◆ Work required ◆
List everything that, according to the article below on Facebook's graph search, the feature will cover for now.

◆ Document excerpt ◆
----

Today, Facebook announced a new search function that will be slowly rolling out to US English users.
With a search like “friends who live in Boston” or “photos of my friends before 1999,” you can more easily find old friends, new friends, and old content.
“When Facebook first launched, the main way most people used the site was to browse around, learn about people, and make new connections. Graph Search takes us back to our roots and allows people to use the graph to make new connections,” explain director of product management Tom Stocky and director of engineering Lars Rasmussen.
For now, graph search will cover people, photos, places, and interests. It won’t cover content like posts or app actions (e.g., song listens or article reads). To get access, sign up for the waitlist.
Graph search is based on phrases, not keywords like traditional search. It also factors in everyone’s privacy settings, so you can’t see content that isn’t shared with you. Read more information about privacy or control who sees specific content on your activity log (Settings > Privacy Settings > Activity Log).
Here are some examples of searches, from Facebook’s announcement:
- People: “friends who live in my city,” “people from my hometown who like hiking,” “friends of friends who have been to Yosemite National Park,” “software engineers who live in San Francisco and like skiing,” “people who like things I like,” “people who like tennis and live nearby”
- Photos: “photos I like,” “photos of my family,” “photos of my friends before 1999,” “photos of my friends taken in New York,” “photos of the Eiffel Tower”
- Places: “restaurants in San Francisco,” “cities visited by my family,” “Indian restaurants liked by my friends from India,” “tourist attractions in Italy visited by my friends,” “restaurants in New York liked by chefs,” “countries my friends have visited”

----

◆ Input data ◆
ML-HSE06 predicts that Fe on Mg's site in FeMgGeO5 (space group P21/c) (remark: further charges may be stable) has a (1+/0) thermodynamic transition level above the valence band edge of 1.7 eV.
ML-r2SCAN with HSE06 band edges predicts that Zr at the Tb position in hexagonal SnCuTb3S7 (space group P6_3) (remark: further charges may be stable; 4f levels left out) has a (1+/0) thermodynamic transition level above the valence band edge of 1.9 eV.
ML-r2SCAN+rVV10 with HSE06 band edges predicts that Cl at the S position in orthorhombic AuAsS (space group Pca2_1) (remark: further charges may be stable) has a (1+/0) thermodynamic transition level above the valence band edge of 0.5 eV.
ML-r2SCAN+rVV10 with HSE06 band edges gives Se vacancy in RbCuPaSe3 (space group Cmcm) (remark: further charges may be stable) a (1+/0) thermodynamic transition level above the valence band edge of 1.0 eV.
ML-HSE06 gives B at the In position in orthorhombic Zn3In2O6 (space group Pnnm) (remark: further charges may be stable) a (1+/0) thermodynamic transition level above the valence band edge of 0.8 eV.
ML-DD-RSH-CAM gives Br at the Te position in tetragonal BaTe3 (space group P-42_1m) (remark: further charges may be stable) a (1+/0) thermodynamic transition level above the valence band edge of 0.9 eV.
ML-HSE06 gives F at the Se position in cubic BaSe (space group Fm-3m) (remark: further charges may be stable) a (1+/0) thermodynamic transition level above the valence band edge of 2.8 eV.
ML-r2SCAN with HSE06 band edges gives Cl at the O position in tetragonal MoSrO4 (space group I4_1/a) (remark: further charges may be stable) a (1+/0) thermodynamic transition level above the valence band edge of 3.5 eV.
Values estimated by a neural network for real and hypothetical materials

We ran ML-r2SCAN on Ag₃PdLa₄ (P4/mmm, tetragonal) and found that its absorptive part of the interband relative permittivity at 2 eV is 13.1.
When La₂Ga₂RbCsO₇ (P1̄, triclinic) is calculated with ML-r2SCAN, the CB1–CB2 separation is 0.72 eV.
When NbCoCd₂O₆ (Fm3̄m, cubic) (at 300 kelvin) is calculated with ML-r²SCAN+U, the isochoric volumetric heat capacity is 2.92 MJ/(m³ K).
When Bi₂AgMgBa (I4̄m2, tetragonal) is calculated with ML-r²SCAN+rVV10, the reflectance at 550 nm is 41.3 %.
When Mo₂CrCa₂O₈ (Cm, monoclinic) is calculated with ML-r²SCAN+U, the modulus of elasticity in tension is 116 GPa.
When CaSb₂O₆ (P4₂/mnm, tetragonal) (at 300 kelvin) is calculated with ML-r2SCAN, the percent of lattice heat conduction due to interband phonon tunneling is 2.1.
When SrHf₄As₆O₂₄ (R3̄, rhombohedral) is calculated with ML-r2SCAN, the elastic stiffness C44 is 45.5 GPa.
When Ga₃Cu₂GeAu₈ (Cmmm, orthorhombic) is calculated with ML-r2SCAN, the Poisson's ratio is 0.432.
We ran ML-r²SCAN+rVV10 on Al₂Ir₃Hg (Cmcm, orthorhombic) and found that its density of states at the Fermi level is 0.323 per eV per atom.
We ran ML-r²SCAN+rVV10 on Zn₅Na₂S₆ (P4̄m2, tetragonal) and found that its theoretical density is 3.61 g/cm3.
We ran ML-r2SCAN on In₄Ir₆NbHf₅Sb₂ (C2, monoclinic) and found that its average volume per atom is 19.9 A^3/atom.
When IrY₄Se₂ (Cmcm, orthorhombic) is calculated with ML-r²SCAN+rVV10, the unsigned degree of spin polarisation at EF is 5.2 %.
We ran ML-r²SCAN+rVV10 on amorphous Si₂₀Al₂Se₇₈ (remark: a learned potential made the glass) and found that its mean bond length ⟨d⟩ is 2.311 Å.
We ran ML-r2SCAN on Sr5As3F (I4/mcm) and found that its hole polaron binding energy is 41 meV.
We ran ML-r2SCAN on SrFeCuAs2 (P3221) and found that its density of states at the Fermi level with spin-orbit coupling is 0.184 per eV per atom.
When Hf₆LaGe₂ (P4/mmm, tetragonal) is calculated with ML-r2SCAN, the universal anisotropy index (5G_V/GR + KV/KR − 6) is 0.73.
When SrSb₃ (R3̄, rhombohedral) is calculated with ML-r2SCAN, the cohesive energy Ec is 2.94 eV/atom.
When Ga₄Ni₄Y₃Ge₃ (I4/mmm, tetragonal) is calculated with ML-r2SCAN, the product of resistivity and electron mean free path along the least favourable axis is 35.4 ×10⁻¹⁶ Ω m².
When BeInKF₆ (P2₁/m, monoclinic) is calculated with ML-r2SCAN, the density of states effective mass for electrons is 0.70 mₑ.
We ran ML-r2SCAN on FeVZrHf (F4̄3m, cubic) and found that its unscreened Drude plasma energy is 3.40 eV.
We ran ML-r2SCAN on CrYLa₃S₇ (P1, triclinic) and found that its vibrational Helmholtz free energy at 600 K is -149 meV atom⁻¹.
We ran ML-r2SCAN on NdLiP₄O₁₂ (C2/c, monoclinic) and found that its constant-volume specific heat (Cv, 298 K) is 0.603 J/(g K).
We ran ML-r2SCAN on BeFe₆P₄ (Amm2, orthorhombic) and found that its elastic stiffness C44 is 83.9 GPa.
We ran ML-r2SCAN on CsK₄H₅ (R3̄m, rhombohedral) and found that its CB1–CB2 separation is 0.39 eV.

----

◆ Task answer ◆
- People
- Photos
- Places
- Interests